- **Task description**
Copy all of the records word for word.

(Data extracted from a collection)
────────

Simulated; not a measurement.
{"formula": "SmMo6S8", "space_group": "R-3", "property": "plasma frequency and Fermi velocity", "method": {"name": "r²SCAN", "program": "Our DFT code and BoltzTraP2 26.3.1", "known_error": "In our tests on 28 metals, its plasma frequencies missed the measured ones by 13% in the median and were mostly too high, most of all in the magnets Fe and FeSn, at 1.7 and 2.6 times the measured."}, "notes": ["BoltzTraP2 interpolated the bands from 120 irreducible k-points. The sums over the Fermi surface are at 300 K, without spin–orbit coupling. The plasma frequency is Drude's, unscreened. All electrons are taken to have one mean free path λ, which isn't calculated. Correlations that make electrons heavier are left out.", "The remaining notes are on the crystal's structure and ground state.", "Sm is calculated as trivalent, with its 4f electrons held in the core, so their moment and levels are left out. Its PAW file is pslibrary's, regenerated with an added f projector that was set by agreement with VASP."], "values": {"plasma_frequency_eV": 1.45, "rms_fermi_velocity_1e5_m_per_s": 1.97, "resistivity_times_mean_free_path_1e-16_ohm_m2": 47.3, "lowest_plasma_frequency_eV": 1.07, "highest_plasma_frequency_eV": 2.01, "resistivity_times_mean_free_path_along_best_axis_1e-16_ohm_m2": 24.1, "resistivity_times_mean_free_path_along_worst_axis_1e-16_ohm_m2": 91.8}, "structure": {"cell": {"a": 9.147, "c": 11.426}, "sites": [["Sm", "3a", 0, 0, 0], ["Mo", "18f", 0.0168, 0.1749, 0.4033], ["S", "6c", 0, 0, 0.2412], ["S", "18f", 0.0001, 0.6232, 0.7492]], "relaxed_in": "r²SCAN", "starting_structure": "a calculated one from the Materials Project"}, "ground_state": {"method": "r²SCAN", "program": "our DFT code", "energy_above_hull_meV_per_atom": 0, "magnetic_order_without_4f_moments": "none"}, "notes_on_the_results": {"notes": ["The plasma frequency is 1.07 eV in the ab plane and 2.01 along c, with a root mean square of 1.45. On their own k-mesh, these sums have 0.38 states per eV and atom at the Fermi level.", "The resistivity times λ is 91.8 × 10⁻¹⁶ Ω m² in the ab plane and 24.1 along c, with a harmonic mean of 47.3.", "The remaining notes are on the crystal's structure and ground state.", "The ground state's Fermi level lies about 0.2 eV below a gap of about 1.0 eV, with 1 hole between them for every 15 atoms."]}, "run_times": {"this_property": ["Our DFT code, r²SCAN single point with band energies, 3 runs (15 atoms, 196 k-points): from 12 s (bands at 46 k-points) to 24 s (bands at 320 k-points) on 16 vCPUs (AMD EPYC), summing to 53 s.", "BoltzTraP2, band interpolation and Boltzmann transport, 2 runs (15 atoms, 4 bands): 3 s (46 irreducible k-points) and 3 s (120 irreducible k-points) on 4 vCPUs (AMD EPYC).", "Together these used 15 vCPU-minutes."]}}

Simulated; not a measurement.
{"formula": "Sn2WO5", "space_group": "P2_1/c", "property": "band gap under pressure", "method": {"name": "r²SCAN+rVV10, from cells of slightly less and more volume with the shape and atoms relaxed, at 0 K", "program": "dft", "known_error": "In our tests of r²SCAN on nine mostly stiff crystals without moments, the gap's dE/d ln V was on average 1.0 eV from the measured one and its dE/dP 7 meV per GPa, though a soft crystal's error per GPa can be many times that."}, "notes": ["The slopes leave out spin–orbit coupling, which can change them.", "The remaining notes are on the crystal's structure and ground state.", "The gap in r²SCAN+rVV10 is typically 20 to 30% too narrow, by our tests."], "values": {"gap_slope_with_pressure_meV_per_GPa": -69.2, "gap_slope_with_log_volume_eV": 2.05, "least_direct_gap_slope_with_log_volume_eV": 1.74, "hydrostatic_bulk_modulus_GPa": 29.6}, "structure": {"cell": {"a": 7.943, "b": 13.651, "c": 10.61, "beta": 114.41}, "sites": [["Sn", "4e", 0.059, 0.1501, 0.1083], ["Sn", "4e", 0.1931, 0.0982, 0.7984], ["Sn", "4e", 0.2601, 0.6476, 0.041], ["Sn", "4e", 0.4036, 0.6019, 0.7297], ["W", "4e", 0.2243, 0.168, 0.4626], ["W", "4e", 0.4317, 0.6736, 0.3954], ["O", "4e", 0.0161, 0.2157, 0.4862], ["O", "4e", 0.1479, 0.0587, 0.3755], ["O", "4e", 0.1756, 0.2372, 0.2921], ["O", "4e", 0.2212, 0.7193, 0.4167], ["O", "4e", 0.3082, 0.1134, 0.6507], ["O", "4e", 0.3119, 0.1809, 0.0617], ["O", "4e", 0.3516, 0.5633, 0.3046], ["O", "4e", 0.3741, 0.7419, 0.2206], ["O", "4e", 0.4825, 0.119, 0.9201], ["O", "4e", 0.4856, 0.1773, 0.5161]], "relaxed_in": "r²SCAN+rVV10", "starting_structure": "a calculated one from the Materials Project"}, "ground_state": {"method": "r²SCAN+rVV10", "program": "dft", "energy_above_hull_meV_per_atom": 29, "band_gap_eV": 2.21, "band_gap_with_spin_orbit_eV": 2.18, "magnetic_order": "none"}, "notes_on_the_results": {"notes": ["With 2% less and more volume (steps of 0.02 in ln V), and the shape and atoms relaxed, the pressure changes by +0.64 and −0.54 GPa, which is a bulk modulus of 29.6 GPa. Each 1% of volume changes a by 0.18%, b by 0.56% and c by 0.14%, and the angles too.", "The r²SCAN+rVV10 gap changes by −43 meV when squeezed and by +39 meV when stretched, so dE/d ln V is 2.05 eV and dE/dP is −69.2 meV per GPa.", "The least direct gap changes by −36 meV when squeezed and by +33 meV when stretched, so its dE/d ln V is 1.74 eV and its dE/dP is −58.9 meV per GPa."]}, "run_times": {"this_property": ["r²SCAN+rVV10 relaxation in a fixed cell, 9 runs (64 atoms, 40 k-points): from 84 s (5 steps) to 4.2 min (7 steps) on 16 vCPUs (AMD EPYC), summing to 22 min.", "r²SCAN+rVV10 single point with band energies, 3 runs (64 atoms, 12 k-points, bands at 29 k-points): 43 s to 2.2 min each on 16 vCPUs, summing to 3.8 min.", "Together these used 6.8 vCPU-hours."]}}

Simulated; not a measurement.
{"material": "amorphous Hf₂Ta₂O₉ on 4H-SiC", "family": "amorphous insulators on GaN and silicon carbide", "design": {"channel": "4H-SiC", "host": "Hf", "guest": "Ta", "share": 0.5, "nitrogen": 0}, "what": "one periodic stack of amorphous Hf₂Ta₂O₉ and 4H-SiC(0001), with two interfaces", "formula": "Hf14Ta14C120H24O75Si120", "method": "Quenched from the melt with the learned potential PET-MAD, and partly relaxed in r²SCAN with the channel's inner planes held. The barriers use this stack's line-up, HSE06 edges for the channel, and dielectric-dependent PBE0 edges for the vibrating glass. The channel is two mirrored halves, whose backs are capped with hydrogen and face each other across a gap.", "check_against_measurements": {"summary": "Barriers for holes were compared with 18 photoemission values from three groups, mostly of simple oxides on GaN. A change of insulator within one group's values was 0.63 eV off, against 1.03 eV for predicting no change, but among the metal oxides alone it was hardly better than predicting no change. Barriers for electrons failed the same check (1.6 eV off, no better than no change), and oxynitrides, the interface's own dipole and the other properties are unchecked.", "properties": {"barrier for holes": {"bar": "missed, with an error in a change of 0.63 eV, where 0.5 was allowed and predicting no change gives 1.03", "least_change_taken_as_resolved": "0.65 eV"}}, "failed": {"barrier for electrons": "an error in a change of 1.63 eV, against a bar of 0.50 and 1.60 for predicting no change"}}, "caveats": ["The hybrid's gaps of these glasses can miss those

────────

- **Answer box**
Simulated; not a measurement.
{"formula": "SmMo6S8", "space_group": "R-3", "property": "plasma frequency and Fermi velocity", "method": {"name": "r²SCAN", "program": "Our DFT code and BoltzTraP2 26.3.1", "known_error": "In our tests on 28 metals, its plasma frequencies missed the measured ones by 13% in the median and were mostly too high, most of all in the magnets Fe and FeSn, at 1.7 and 2.6 times the measured."}, "notes": ["BoltzTraP2 interpolated the bands from 120 irreducible k-points. The sums over the Fermi surface are at 300 K, without spin–orbit coupling. The plasma frequency is Drude's, unscreened. All electrons are taken to have one mean free path λ, which isn't calculated. Correlations that make electrons heavier are left out.", "The remaining notes are on the crystal's structure and ground state.", "Sm is calculated as trivalent, with its 4f electrons held in the core, so their moment and levels are left out. Its PAW file is pslibrary's, regenerated with an added f projector that was set by agreement with VASP."], "values": {"plasma_frequency_eV": 1.45, "rms_fermi_velocity_1e5_m_per_s": 1.97, "resistivity_times_mean_free_path_1e-16_ohm_m2": 47.3, "lowest_plasma_frequency_eV": 1.07, "highest_plasma_frequency_eV": 2.01, "resistivity_times_mean_free_path_along_best_axis_1e-16_ohm_m2": 24.1, "resistivity_times_mean_free_path_along_worst_axis_1e-16_ohm_m2": 91.8}, "structure": {"cell": {"a": 9.147, "c": 11.426}, "sites": [["Sm", "3a", 0, 0, 0], ["Mo", "18f", 0.0168, 0.1749, 0.4033], ["S", "6c", 0, 0, 0.2412], ["S", "18f", 0.0001, 0.6232, 0.7492]], "relaxed_in": "r²SCAN", "starting_structure": "a calculated one from the Materials Project"}, "ground_state": {"method": "r²SCAN", "program": "our DFT code", "energy_above_hull_meV_per_atom": 0, "magnetic_order_without_4f_moments": "none"}, "notes_on_the_results": {"notes": ["The plasma frequency is 1.07 eV in the ab plane and 2.01 along c, with a root mean square of 1.45. On their own k-mesh, these sums have 0.38 states per eV and atom at the Fermi level.", "The resistivity times λ is 91.8 × 10⁻¹⁶ Ω m² in the ab plane and 24.1 along c, with a harmonic mean of 47.3.", "The remaining notes are on the crystal's structure and ground state.", "The ground state's Fermi level lies about 0.2 eV below a gap of about 1.0 eV, with 1 hole between them for every 15 atoms."]}, "run_times": {"this_property": ["Our DFT code, r²SCAN single point with band energies, 3 runs (15 atoms, 196 k-points): from 12 s (bands at 46 k-points) to 24 s (bands at 320 k-points) on 16 vCPUs (AMD EPYC), summing to 53 s.", "BoltzTraP2, band interpolation and Boltzmann transport, 2 runs (15 atoms, 4 bands): 3 s (46 irreducible k-points) and 3 s (120 irreducible k-points) on 4 vCPUs (AMD EPYC).", "Together these used 15 vCPU-minutes."]}}

Simulated; not a measurement.
{"formula": "Sn2WO5", "space_group": "P2_1/c", "property": "band gap under pressure", "method": {"name": "r²SCAN+rVV10, from cells of slightly less and more volume with the shape and atoms relaxed, at 0 K", "program": "dft", "known_error": "In our tests of r²SCAN on nine mostly stiff crystals without moments, the gap's dE/d ln V was on average 1.0 eV from the measured one and its dE/dP 7 meV per GPa, though a soft crystal's error per GPa can be many times that."}, "notes": ["The slopes leave out spin–orbit coupling, which can change them.", "The remaining notes are on the crystal's structure and ground state.", "The gap in r²SCAN+rVV10 is typically 20 to 30% too narrow, by our tests."], "values": {"gap_slope_with_pressure_meV_per_GPa": -69.2, "gap_slope_with_log_volume_eV": 2.05, "least_direct_gap_slope_with_log_volume_eV": 1.74, "hydrostatic_bulk_modulus_GPa": 29.6}, "structure": {"cell": {"a": 7.943, "b": 13.651, "c": 10.61, "beta": 114.41}, "sites": [["Sn", "4e", 0.059, 0.1501, 0.1083], ["Sn", "4e", 0.1931, 0.0982, 0.7984], ["Sn", "4e", 0.2601, 0.6476, 0.041], ["Sn", "4e", 0.4036, 0.6019, 0.7297], ["W", "4e", 0.2243, 0.168, 0.4626], ["W", "4e", 0.4317, 0.6736, 0.3954], ["O", "4e", 0.0161, 0.2157, 0.4862], ["O", "4e", 0.1479, 0.0587, 0.3755], ["O", "4e", 0.1756, 0.2372, 0.2921], ["O", "4e", 0.2212, 0.7193, 0.4167], ["O", "4e", 0.3082, 0.1134, 0.6507], ["O", "4e", 0.3119, 0.1809, 0.0617], ["O", "4e", 0.3516, 0.5633, 0.3046], ["O", "4e", 0.3741, 0.7419, 0.2206], ["O", "4e", 0.4825, 0.119, 0.9201], ["O", "4e", 0.4856, 0.1773, 0.5161]], "relaxed_in": "r²SCAN+rVV10", "starting_structure": "a calculated one from the Materials Project"}, "ground_state": {"method": "r²SCAN+rVV10", "program": "dft", "energy_above_hull_meV_per_atom": 29, "band_gap_eV": 2.21, "band_gap_with_spin_orbit_eV": 2.18, "magnetic_order": "none"}, "notes_on_the_results": {"notes": ["With 2% less and more volume (steps of 0.02 in ln V), and the shape and atoms relaxed, the pressure changes by +0.64 and −0.54 GPa, which is a bulk modulus of 29.6 GPa. Each 1% of volume changes a by 0.18%, b by 0.56% and c by 0.14%, and the angles too.", "The r²SCAN+rVV10 gap changes by −43 meV when squeezed and by +39 meV when stretched, so dE/d ln V is 2.05 eV and dE/dP is −69.2 meV per GPa.", "The least direct gap changes by −36 meV when squeezed and by +33 meV when stretched, so its dE/d ln V is 1.74 eV and its dE/dP is −58.9 meV per GPa."]}, "run_times": {"this_property": ["r²SCAN+rVV10 relaxation in a fixed cell, 9 runs (64 atoms, 40 k-points): from 84 s (5 steps) to 4.2 min (7 steps) on 16 vCPUs (AMD EPYC), summing to 22 min.", "r²SCAN+rVV10 single point with band energies, 3 runs (64 atoms, 12 k-points, bands at 29 k-points): 43 s to 2.2 min each on 16 vCPUs, summing to 3.8 min.", "Together these used 6.8 vCPU-hours."]}}

Simulated; not a measurement.
{"material": "amorphous Hf₂Ta₂O₉ on 4H-SiC", "family": "amorphous insulators on GaN and silicon carbide", "design": {"channel": "4H-SiC", "host": "Hf", "guest": "Ta", "share": 0.5, "nitrogen": 0}, "what": "one periodic stack of amorphous Hf₂Ta₂O₉ and 4H-SiC(0001), with two interfaces", "formula": "Hf14Ta14C120H24O75Si120", "method": "Quenched from the melt with the learned potential PET-MAD, and partly relaxed in r²SCAN with the channel's inner planes held. The barriers use this stack's line-up, HSE06 edges for the channel, and dielectric-dependent PBE0 edges for the vibrating glass. The channel is two mirrored halves, whose backs are capped with hydrogen and face each other across a gap.", "check_against_measurements": {"summary": "Barriers for holes were compared with 18 photoemission values from three groups, mostly of simple oxides on GaN. A change of insulator within one group's values was 0.63 eV off, against 1.03 eV for predicting no change, but among the metal oxides alone it was hardly better than predicting no change. Barriers for electrons failed the same check (1.6 eV off, no better than no change), and oxynitrides, the interface's own dipole and the other properties are unchecked.", "properties": {"barrier for holes": {"bar": "missed, with an error in a change of 0.63 eV, where 0.5 was allowed and predicting no change gives 1.03", "least_change_taken_as_resolved": "0.65 eV"}}, "failed": {"barrier for electrons": "an error in a change of 1.63 eV, against a bar of 0.50 and 1.60 for predicting no change"}}, "caveats": ["The hybrid's gaps of these glasses can miss those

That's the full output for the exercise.